Just as an eigenvector (Section 14.2) of \(\boldsymbol{A}\) is a \(\boldsymbol{v} \in \mathbb{C}^{N}\) such that \(\boldsymbol{A v}=\boldsymbol{\lambda v}\), \(\boldsymbol{\lambda} \in \mathbb{C}\),

we can define an eigenfunction (or eigensignal) of an LTI system \(\mathcal{H}\) to be a signal \(f(t)\) such that
\[\mathcal{H}[f(t)]=\lambda f(t), \quad \lambda \in \mathrm{C} \nonumber \]

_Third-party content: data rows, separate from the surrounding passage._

Calculated properties

wurtzite AlN with Zn on 8.33% of the cation sites and Sn on 8.33% of the cation sites, stress-free, one quasi-random Al40Zn4Sn4N48 cell / r²SCAN+rVV10 (remark: this method missed its lab check) / high-frequency relative permittivity ε$_∞$ perpendicular to c: 4.56 / ion-clamped dielectric constant parallel to c: 4.83
wurtzite AlN with Zr on 6.25% of the cation sites and compensating vacancies on 2.08% of the cation sites, (0001) film at +3% biaxial strain, one quasi-random Al44Zr3N48 cell / r²SCAN+rVV10 (remark: this method missed its lab check) / high-frequency relative permittivity ε$_∞$ perpendicular to c: 4.53 / ion-clamped dielectric constant parallel to c: 4.72
wurtzite AlN co-doped with In (4.17% of cation sites) and La (4.17% of cation sites), zero stress, one Al$_{44}$In$_2$La$_2$N$_{48}$ special quasirandom structure (SQS) / HSE06 (remark: the same calculation in r2SCAN+rVV10 missed its lab check) / high-frequency relative permittivity ε$_∞$ perpendicular to c: 4.42 / ion-clamped dielectric constant parallel to c: 4.57
GaN in the B4 (wurtzite) structure, relaxed lattice, no epitaxial constraint / r2SCAN (remark: the same calculation in r2SCAN+rVV10 missed its lab check) / high-frequency relative permittivity ε$_∞$ perpendicular to c: 5.37 / ion-clamped dielectric constant parallel to c: 5.54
Computed values

BrF4K (I4/mcm, #140) | PBEsol+D3(BJ) (remark: doubtful: it includes the strain energy of another functional's geometry) | ΔEf: -1.8 eV atom⁻¹ [measured: formation enthalpy -967.4 kJ/mol (quoted from Shagalov's 2010 dissertation)]
InScN2 (P3m1), P3m1 order with 38% unlike pairs | r²SCAN | ΔEf: -1.0 eV atom⁻¹
AgAs2GaZn (P2/m, #10) | DFT-LDA | ΔEf: 0.1 eV atom⁻¹
B2NP (C2/m) | r²SCAN (remark: doubtful: it includes the strain energy of another functional's geometry) | ΔEf: -0.3 eV atom⁻¹
Al5P3Sb2 (R3m) | PET-MAD-S 1.6 (machine-learned potential) | ΔEf: -0.5 eV atom⁻¹
S3W (P4/ncc, #130) | rVV10 (remark: doubtful: it includes the strain energy of another functional's geometry) | ΔEf: -0.4 eV atom⁻¹
C2Mo3N2Nb (P3m1, #156) | r²SCAN | ΔEf: -0.4 eV atom⁻¹
AlLaO8Ta2 (P2, #3) | r²SCAN (remark: doubtful: it includes the strain energy of another functional's geometry) | ΔEf: -3.3 eV atom⁻¹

Eigenfunctions are the simplest possible signals for \(\mathcal{H}\) to operate on: to calculate the output, we simply multiply the input by a complex number \(\lambda\).
Eigenfunctions of any LTI System
The class of LTI systems has a set of eigenfunctions in common: the complex exponentials (Section 1.8) \(e^{st}\), \(s \in \mathbb{C}\) are eigenfunctions for all LTI systems.
\[\mathcal{H}\left[e^{s t}\right]=\lambda_{s} e^{s t} \label{14.10} \]

Note
While \(\left\{e^{s t}, \quad s \in \mathbb{C}\right\}\) are always eigenfunctions of an LTI system, they are not necessarily the only eigenfunctions.
We can prove Equation \ref{14.10} by expressing the output as a convolution (Section 3.3) of the input \(e^{st}\) and the impulse response (Section 1.6) \(h(t)\) of \(\mathcal{H}\):
\[\begin{align}
\mathcal{H}\left[e^{s t}\right] &=\int_{-\infty}^{\infty} h(\tau) e^{s(t-\tau)} d \tau \nonumber \\
&=\int_{-\infty}^{\infty} h(\tau) e^{s t} e^{-(s \tau)} d \tau \nonumber \\
&=e^{s t} \int_{-\infty}^{\infty} h(\tau) e^{-(s \tau)} d \tau
\end{align} \nonumber \]
Since the expression on the right hand side does not depend on \(t\), it is a constant, \(\lambda_s\). Therefore
\[\mathcal{H}\left[e^{s t}\right]=\lambda_{s} e^{s t} \nonumber \]
The eigenvalue \(\lambda_s\) is a complex number that depends on the exponent \(s\) and, of course, the system \(\mathcal{H}\). To make these dependencies explicit, we will use the notation \(H(s) \equiv \lambda_{s}\).

Since the action of an LTI operator on its eigenfunctions \(e^{st}\) is easy to calculate and interpret, it is convenient to represent an arbitrary signal \(f(t)\) as a linear combination of complex exponentials. The Fourier series gives us this representation for periodic continuous time signals, while the (slightly more complicated) Fourier transform lets us expand arbitrary continuous time signals.